The samples were taken between May 2017 and May 2020. To ensure an even distribution of the sites selected, systematic sampling using a regular grid was used (State Environmental Protection Administration of China, 2004). Soil samples were collected in December of each year, with 58 samples taken from MS and 46 from HS. Each sample was taken from the top 20 cm of soil at a density of 1 sample/40,000 m². The samples were air-dried, ground, and passed through a 20-mesh (<0.84 mm) nylon sieve. Four surface soil sub-samples were combined to make a representative soil sample. These sampling methods complied with relevant specifications (State Environmental Protection Administration of China, 2004).

2.3 Sample Analysis

2.3.1 Atmospheric Deposition (Precipitation)

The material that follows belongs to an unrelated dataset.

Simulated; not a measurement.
{"formula": "Tl2P2S6", "space_group": "Immm", "property": "Seebeck coefficient against doping and temperature", "of": {"carriers": "electrons"}, "method": {"name": "Boltzmann equation at a constant relaxation time, on r²SCAN's bands with spin–orbit coupling", "program": "The DFT code and BoltzTraP2 26.3.1", "known_error": "In our only tests with gaps over 1 eV in r²SCAN, on three oxides and TiCoSb, whose gaps reach 2.2 eV, it fell short of all 14 measured coefficients, typically by a third."}, "notes": ["BoltzTraP2 interpolated the bands from 185 k-points that symmetry leaves distinct, and misses further points near the edges by about 1 meV.", "Each mass is that of one parabolic band with as many electrons and the same conductivity or Seebeck coefficient.", "The values without an axis are for grains of all orientations side by side.", "While one sign of carrier conducts, the coefficient depends on how the relaxation time changes with energy, and not on its length. The second set of values has scattering in proportion to the density of states, which in doped crystals missed measurements by more, nearly always falling short, and sometimes had the wrong sign.", "The highest power factor is sought among the dopings of 10¹⁷ to 10²¹ per cm³ that give the coefficient the carriers' own sign, and leave the Fermi level within 0.5 eV of the gap.", "Doping only moves the Fermi level in the static crystal's bands, which is crude at 10²¹ per cm³. Phonon drag and polarons are left out, and whether the crystal can be so doped or so heated isn't calculated.", "The remaining notes are on the crystal's structure and ground state.", "The gap in r²SCAN is typically 20 to 30% too narrow, by our tests."], "values": {"net_doping_per_cm3": [1e+18, 1e+19, 1e+20, 1e+21], "seebeck_coefficient_microvolt_per_K": {"300 K": [-609, -412, -221, -58], "600 K": [-685, -487, -290, -102], "900 K": [-721, -523, -325, -130]}, "seebeck_coefficient_with_scattering_by_density_of_states_microvolt_per_K": {"300 K": [-548, -352, -172, -46], "600 K": [-648, -450, -256, -81], "900 K": [-694, -496, -299, -112]}, "seebeck_coefficient_by_axis_microvolt_per_K": {"a": {"300 K": [-617, -419, -228, -61], "600 K": [-690, -491, -294, -104], "900 K": [-722, -524, -326, -128]}, "b": {"300 K": [-600, -403, -217, -74], "600 K": [-704, -506, -311, -136], "900 K": [-757, -559, -362, -175]}, "c": {"300 K": [-604, -406, -215, -52], "600 K": [-676, -478, -281, -93], "900 K": [-712, -513, -315, -120]}}, "conductivity_over_relaxation_time_1e18_per_ohm_m_s": {"300 K": [0.026, 0.26, 2.4, 19], "600 K": [0.021, 0.21, 2.0, 17], "900 K": [0.018, 0.18, 1.7, 15]}, "conductivity_over_relaxation_time_by_axis_1e18_per_ohm_m_s": {"a": {"300 K": [0.035, 0.35, 3.4, 28], "600 K": [0.03, 0.3, 2.9, 25], "900 K": [0.026, 0.26, 2.5, 22]}, "b": {"300 K": [0.0059, 0.058, 0.54, 4.5], "600 K": [0.0049, 0.049, 0.48, 4.6], "900 K": [0.0047, 0.047, 0.47, 4.6]}, "c": {"300 K": [0.036, 0.36, 3.4, 24], "600 K": [0.027, 0.27, 2.7, 21], "900 K": [0.022, 0.22, 2.2, 18]}}, "fermi_level_above_the_conduction_band_bottom_eV": {"300 K": [-0.12, -0.06, 0.01, 0.13], "600 K": [-0.3, -0.18, -0.05, 0.11], "900 K": [-0.49, -0.31, -0.13, 0.09]}, "conductivity_mass_in_electron_masses": {"300 K": [1.1, 1.1, 1.2, 1.5], "600 K": [1.4, 1.4, 1.4, 1.7], "900 K": [1.6, 1.6, 1.6, 1.9]}, "seebeck_mass_in_electron_masses": {"300 K": [2.5, 2.5, 2.5, 2.0], "600 K": [2.2, 2.2, 2.2, 1.9], "900 K": [1.9, 1.9, 1.9, 1.7]}, "highest_power_factor_over_relaxation_time_1e10_W_per_m_K2_s": {"300 K": 13, "600 K": 23, "900 K": 28}, "doping_at_that_power_factor_per_cm3": {"300 K": 2e+20, "600 K": 4e+20, "900 K": 5e+20}, "seebeck_coefficient_at_that_power_factor_microvolt_per_K": {"300 K": -162, "600 K": -178, "900 K": -184}, "gap_of_these_bands_eV": 2.02}, "structure": {"cell": {"a": 6.982, "b": 8.075, "c": 9.08}, "sites": [["Tl", "4g", 0, 0.2592, 0], ["P", "4i", 0, 0, 0.3374], ["S", "4h", 0, 0.1927, 0.5], ["S", "8m", 0.2406, 0, 0.2227]], "relaxed_in": "r²SCAN", "starting_structure": "a measured one from the Crystallography Open Database"}, "ground_state": {"method": "r²SCAN", "program": "dft", "energy_above_hull_meV_per_atom": 0, "magnetic_order": "none"}, "notes_on_the_results": {"notes": ["The bands have a gap of 2.02 eV, against a gap of 2.02 eV without spin–orbit coupling.", "Within 0.3 eV of their bottom, the conduction bands have minima at the zone-boundary point k = (0, 0.5, 0.5) (2 valleys), at the zone-boundary point k = (0, 0, 1) (one valley, 0.20 eV higher) and at the zone-boundary point k = (0, 0, 1) (one valley, 0.24 eV higher). Here k is in the reciprocal axes of the conventional cell. Valleys with a barrier of under 15 meV between them count as one."]}, "run_times": {"this_property": ["r²SCAN+SOC single point with band energies, 3 runs (10 atoms, 45 k-points): from 13 s (bands at 33 k-points) to 24 s (bands at 125 k-points) on 16 vCPUs (AMD EPYC), summing to 51 s.", "BoltzTraP2, band interpolation and Boltzmann transport (10 atoms, 9 bands, 185 irreducible k-points): 4 s on 4 vCPUs (AMD EPYC).", "BoltzTraP2, band interpolation and search for valleys (10 atoms, 9 bands, 185 irreducible k-points): 3 s on 4 vCPUs (AMD EPYC).", "Together these used 14 vCPU-minutes."]}}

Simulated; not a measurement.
{"formula": "YbMo2Al4", "space_group": "I4/mmm", "property": "orbital make-up of the electronic states", "method": {"name": "r²SCAN, with Löwdin's projections of the states", "program": "our DFT code", "known_error": "In our tests on 61 crystals, our DFT code and VASP agreed within 0.05 eV on a centre and 1 point on a share nine times in ten, but another choice of orbitals often changes a share by 10 to 60% of itself, and typically moves a centre by 0.1 eV, or by 0.3 for an early metal's d and 0.7 for a metal's p."}, "notes": ["Our DFT code projects the states on free atoms' orbitals, made orthogonal by Löwdin's method, and our own script averages over energy, so counts and shares are approximate.", "A shell's centre is the mean energy of the middle 80% of its filled states, over all its element's atoms, and its marks are the means around their 10% and 90% points. Its count includes its share of the bonds, so a formally empty shell has one too.", "Energies are from the Fermi level, and states are counted down to −12 eV, or −17 for Yb 5d, Mo 4d and Al 3p. A shell may have gaps between its marks, so its centre is a mean and needn't be a level. Weight in a distant band can pull a mark far out, and the centre too.", "Densities of states are of both spins, and are converged to about 5%, except beside narrow peaks and in dips. Those at the Fermi level are averaged over about 0.1 eV, so beside a steep edge they take in its tail.", "The rest of the states lies in shells that aren't named, such as most elements' outer s, or in no orbital, as between the atoms. Most metals' empty p shells aren't projected on, so their neighbours' counts and shares take in part of that weight.", "The d shell of Yb is wide enough to take in part of the neighbours' states, so its weight in the filled states and at the Fermi level can be too high.", "These states are calculated without spin–orbit coupling, which would split Yb 4f.", "The remaining notes are on the crystal's structure and ground state.", "r²SCAN binds trivalent Yb too weakly, by about 0.6 eV for each Yb atom beyond its usual error, and divalent YbCl₂ by 0.4, in our tests against measurement. It also puts Yb's filled 4f levels too high, which narrows the gap of a compound of divalent Yb or closes it."], "caution": "The crystal's structure or ground state is in some doubt; see the notes after the results.", "values": {"filled_shells": {"Yb 5d": {"electrons_per_atom": 2.2, "centre_eV": -3.08, "lower_mark_eV": -6.9, "upper_mark_eV": -0.6}, "Yb 4f": {"electrons_per_atom": 13.6, "centre_eV": -0.63, "lower_mark_eV": -1.0, "upper_mark_eV": -0.3}, "Mo 4d": {"electrons_per_atom": 5.4, "centre_eV": -2.18, "lower_mark_eV": -4.6, "upper_mark_eV": -0.6}, "Al 3p": {"electrons_per_atom": 2.1, "centre_eV": -3.09, "lower_mark_eV": -6.6, "upper_mark_eV": -0.9}}, "states_at_the_fermi_level_per_eV_per_atom": 0.99, "mean_states_per_eV_per_atom_in_ranges_from_the_fermi_level": {"−1.5 to 0 eV": 1.9, "−0.3 to 0 eV": 0.99, "0 to 0.3 eV": 0.58, "0 to 1.5 eV": 0.47}, "shares_at_the_fermi_level_percent": {"Yb 4f": 49, "Mo 4d": 34, "Al 3p": 9, "Yb 5d": 5, "the rest": 4}, "states_at_the_fermi_level_per_eV_per_atom_of_its_element": {"Yb 5d": 0.31, "Yb 4f": 3.39, "Mo 4d": 1.16, "Al 3p": 0.15}}, "structure": {"cell": {"a": 6.71, "c": 5.309}, "sites": [["Yb", "2a", 0, 0, 0], ["Mo", "4d", 0, 0.5, 0.25], ["Al", "8h", 0.3051, 0.3051, 0]], "relaxed_in": "r²SCAN", "starting_structure": "a calculated one from the Materials Project"}, "ground_state": {"method": "r²SCAN", "program": "our DFT code", "energy_above_hull_meV_per_atom": 25, "magnetic_order": "antiferromagnetic", "kind_of_order_is_decided_in_this_method": false}, "notes_on_the_results": {"notes": ["Within 1.5 eV of the Fermi level the density of states, per eV and atom and averaged over about 0.1 eV, is highest (5.26) at −0.70 eV. It stays above half of that from −0.83 to −0.53 eV. Within 1.5 eV of the Fermi level it is lowest (0.30) at +0.50 eV.", "The remaining notes are on the crystal's structure and ground state.", "The magnetic order is undecided, since the lowest states are too close to rank with confidence. DFT often gives a metal weak moments that the real one lacks, so this one's may not be real."]}, "run_times": {"this_property": ["Our DFT code, r²SCAN single point with density of states (14 atoms, 256 k-points, 1,372-point k-mesh for the density of states, spin-polarised): 75 s on 16 vCPUs (AMD EPYC)."]}}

The heavy metal (Cd, Pb, Cr, Cu, Ni, and Zn) content of precipitation was analyzed according to the microwave digestion method set out in National Environmental Standard HJ678-2013 (Ministry of Environmental Protection, 2014). After filtering the precipitation samples, samples of 25 ml were transferred to the microwave digestion tank, where 1 ml of H₂O₂ (30%) and 5 ml of HNO₃ were added to each sample. These were placed in a ventilation cabinet, and placed in the microwave digestion instrument. The temperature of the microwave digestion instrument temperature was set at 180°C. This temperature was reached in 10 min and was sustained for 15 min. The digestion tank was then removed and cooled to room temperature, whereupon the solution was transferred to a 50 ml volumetric flask. The tank was then rinsed twice with deionized water and transferred to another 50 ml volumetric flask, where it was topped up with deionized water, as required. The heavy metal content was determined by inductively coupled plasma mass spectrometer (ICP-MS; Thermo Fisher Scientific X2).

2.3.2 Surface Soil

Soil samples of 0.1 g were weighed and placed into the polytetrafluoroethylene inner tanks of the digestion kettle through a 100-mesh sieve. 3 ml HNO₃ (guarantee reagent) and 3 ml HF (guarantee reagent) were added and the sample was left for 8 h. Then, 2 ml of HClO₄ (guarantee reagent) was added and placed in the metal outer tank of the digestion kettle to dissolve in the oven at 180°C for 12 h. When the digestion was complete, the inner polytetrafluoroethylene tanks on the electric hotplate were heated to completely dry the acid and remove any HF residue. 1 ml of HNO₃ (guarantee reagent) was added to dissolve and the volume of 3% diluted HNO₃ (guarantee reagent) was fixed to 50 ml before the heavy metal (Cd, Pb, Cr, Cu, Ni, and Zn) concentrations were determined by inductively coupled plasma mass spectrometer (ICP-MS; Thermo Fisher Scientific X2).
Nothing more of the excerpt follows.